Based on what I’ve read on the site, I’m leaning towards Omeka. I need something without too steep a learning curve, as I’d like to have my content uploaded and ready for launch by August 1st.

Any advice?

Thank you,
Kim

1 Like

Your project sounds awesome. Omeka may be perfect, or it might not be the best fit. But please install it on a test subdomain and kick the tires. In my experience, Omeka is best-suited for digital collections that need a lot of description of objects and careful curation. I like to think of Omeka as your own digital display or digital installation like you might find in a museum or library. If you might want to use the dublin core metadata schema to describe stuff within your content management app, then Omeka is great. If that is too much overhead, I don’t see much value to Omeka over a Wordpress site with some thoughtfully selected plugins installed.

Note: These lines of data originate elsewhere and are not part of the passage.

DFT results

Within optB88-vdW, Ga at the Al position (Ga_Al) (site 1 of 5) in intermetallic Sr2AuAl7 in P4mm (1 in 28) (remark: doubtful: it includes the strain energy of another functional's geometry) is found to have a substitution energy of -0.12 eV. Within r2SCAN+rVV10, Ag at the Cu position (Ag_Cu) in intermetallic Ca3Ni4Cu4 in I-42m (1 in 12) is found to have a substitution energy of 0.09 eV. Rb2KTa2NbO9 in P3m1 was studied in DFT (PBEsol), where its static permittivity equals 72.1. Within DFT (PBEsol), a neutral Nb vacancy in HfTa2Nb2C5 in R-3m (40-atom cell, from the pure elements) is found to have a defect formation energy of 6.03 eV. Se at the Sc position (Se_Sc) in cubic scandium nitride (1 in 27) was studied in optPBE-vdW (remark: doubtful: it includes the strain energy of another functional's geometry), where its substitution energy equals 7.66 eV. A sheet of 2H-CdI2 in P-3m1 (3 layers) was studied in r2SCAN+rVV10, where its mean distance to the nearest neighbour equals 3.001 Å, its height between the outermost atoms equals 17.35 Å and its mean spacing of the layers equals 6.946 Å. Within DFT (PBEsol), a (11-20) film of Mg2InN (about 8 Å thick (on the ordered crystal's own axes), with Al for the outermost In) is found to have a calculated band gap of 0.00 eV. A (100) slab of Rb2CuAuCl2Br4 in I4/mmm (11.1 Å film) was studied in DFT (PBEsol), where its surface energy equals 0.13 J/m². intermetallic Pt3AuZn2 in P4/mmm was studied in r2SCAN meta-GGA, where its density of states within about 0.2 eV of the Fermi level equals 0.301 states/eV per atom. Within r2SCAN meta-GGA, a neutral Ru vacancy (V_Ru) in intermetallic Ru2CuZn9 in P4/mmm (48-atom cell) is found to have a mean outward shift of the defect site's first shell of neighbours of -0.005 Å and a largest shift of a host atom of 0.125 Å. Within HSE06 hybrid DFT, a (100) slab of intermetallic MgZr2In in I4/mmm (4.4 Å film) is found to have a calculated band gap of 0.00 eV. Within r2SCAN+SOC, the (10-10) surface of Sc3AsS2 in P-3m1 (9.6 Å film) is found to have a work function of 3.62 eV. Within PET-OMat-S (machine-learned potential), Hf2Zr3TiIn2 in Fmmm is found to have a bulk modulus of 89 GPa. Sr2ZrAlO6 (strontium zirconium aluminum oxide) in Fm-3m was studied in WC, where its density of states within about 0.4 eV of the Fermi level equals 0.475 states/eV per atom. C at the Ge position (C_Ge) in ordered Ge0.125Si0.875 in P2/c (1 in 4) was studied in DFT (PBEsol) (remark: doubtful: the k-points may have missed a band edge, or a crossing of bands), where its calculated widest gap near the Fermi level equals 0.433 eV and its calculated gap between filled and empty levels equals 0.433 eV. A neutral Cd vacancy (V_Cd) (site 4 of 4) in ordered Cd0.5Zn0.5S0.125Se0.875 in P3m1 (48-atom cell) was studied in r2SCAN meta-GGA, where its mean outward shift of the defect site's first shell of neighbours equals -0.281 Å and its largest shift of a host atom equals 0.289 Å.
Calculated properties

We ran PBEsol+DMFT on the (110) surface of Sc4Ru3Si [P4/mmm] (4.6 Å film) and found that its calculated band gap is 0.00 eV.
When NbFeGe [#62] is calculated with PBEsol, the calculated band gap is 0.00 eV.
When a CdSnWO₆(1 0 0) slab [#102] (film thickness 9.7 Å) is calculated with r2SCAN, the calculated band gap is 2.67 eV.
We ran N12-SX on a (112̄0)-oriented slab of Ba₂AuCu (thickness ≈ 9 Å, Hg substituted for the outermost Au) and found that its calculated band gap is 0.00 eV.
When Ti₂VPd [#40] is calculated with HSE06, the calculated band gap is 0.00 eV.
When an YIr₂GaSi(1 0 0) slab [#129] (film thickness 6.1 Å) is calculated with HSE06, the calculated band gap is 0.00 eV.
We ran HISS+SOC on a Sc₃Pt₂Al(1 0 0) slab [#71] (film thickness 3.5 Å) and found that its calculated band gap is 0.00 eV.
When IrPt₃ [#129] is calculated with HSE06, the calculated band gap is 0.00 eV.
We ran PBEsol on the (110) surface of Ta3W4Cr [P4/mmm] (4.5 Å film) and found that its calculated band gap is 0.00 eV.
We ran HSE06 on a (0001)-oriented slab of Fe₂Co₂Ge (film thickness ~12 Å, plane indexed on the ordered lattice) and found that its calculated band gap is 0.00 eV.
We ran GW (G₀W₀@HSE06) on LiAgCuTaTe₄ [#16] and found that its calculated band gap is 1.96 eV.
When YCuMoWO₈ [#1] is calculated with PBEsol, the calculated band gap is 0.95 eV.
We ran r2SCAN on a (0001)-oriented slab of Ag₄Cu (parent-cubic {111} orientation, thickness of about 11 Å, with replacement of the outermost silver by lithium) and found that its calculated band gap is 0.00 eV.
When YPdAs₂ [#129] is calculated with HSE06, the calculated band gap is 0.00 eV.
We ran HSE06 on an YScAgCu(1 1 0) slab [#99] (film thickness 7.2 Å) and found that its calculated band gap is 0.00 eV.
When the (010) surface of AgIn2Te3I [Cm] (8.9 Å film) is calculated with HSE06, the calculated band gap is 1.41 eV.
When the (001) surface of Nb5Ru6Pd [Immm] (12.7 Å film) is calculated with HSEsol, the calculated band gap is 0.00 eV.
We ran HSE03 on a cubic CaZrF₆(1 1 0) slab (film thickness 12.0 Å) and found that its calculated band gap is 7.67 eV.
When the (010) surface of ZnTiN2 [Pna21] (6.5 Å film) is calculated with HSE06, the calculated band gap is 2.85 eV.
We ran PBEsol+DMFT on a (0001)-oriented slab of Rh₂Co (parent-cubic {111} orientation, thickness of about 13 Å, with replacement of the outermost rhodium by silver) and found that its calculated band gap is 0.00 eV.
We ran HSE06 on NbV₂C [#63] and found that its calculated band gap is 0.00 eV.
We ran GW (G₀W₀@r2SCAN) on Y3ScAl2N6 [C2/m] and found that its calculated band gap is 1.40 eV.
When a VPd₆Cu₅(0 1 0) slab [#65] (film thickness 11.7 Å) is calculated with optPBE-vdW, the calculated band gap is 0.00 eV.
We ran HISS on In₂Te₅ [#12] and found that its calculated band gap is 1.31 eV.
When a sheet of Ti2Sn3S4Se6 [Cm] (2 layers) is calculated with HSE06+D3(BJ), the calculated band gap is 0.98 eV.
We ran r2SCAN on a CrB-type SrGe(0 0 1) slab (film thickness 18.6 Å) and found that its calculated band gap is 0.00 eV.
When a Cu₂AlTeSe₂(1 0 0) slab [#36] (film thickness 5.9 Å) is calculated with vdW-DF2, the calculated band gap is 0.00 eV.
We ran LDA on a Sr₆Pt₂Pd(112̄0) slab [#162] (film thickness 11.0 Å) and found that its calculated band gap is 0.00 eV.
When a Ti₂N(112̄0) slab [#162] (film thickness 10.2 Å) is calculated with HSE06, the calculated band gap is 0.00 eV.
We ran HSE06 on an Y₃InS(1 0 0) slab [#63] (film thickness 3.9 Å) and found that its calculated band gap is 0.00 eV.
We ran r2SCAN on a SrGa₆(1 0 1) slab [#125] (film thickness 9.5 Å) and found that its calculated band gap is 0.00 eV.
We ran rev-vdW-DF2 on LaAuGa₂ [#63] and found that its calculated band gap is 0.00 eV.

There are also some cool apps under the ‘All Applications’ icon worth trying out. Scroll down to the Photos and Files section and check out Zen Photo and Koken. Maybe working across Wordpress and a content manager designed especially for digital photos might work for you? Both Zen Photo and Koken allow for some rich description, but don’t force the Dublin Core field entry on a project.

Again, the great thing about a domain is you can test things out. I like to create a subdomain called ‘test’ and install stuff there. If I like it, it’s super easy to clone what I have onto a new subdomain (maybe something like art.mydomain.example). If I don’t like it, I can uninstall that app and keep looking.

Good luck! Hope this is helpful.

1 Like

Thank you so much for your thoughtful reply! I probably don’t want to add Dublin Core metadata to 1000+ collage images (eek), BUT I may want to do that for an archive project I’m building on another domain. This is helpful!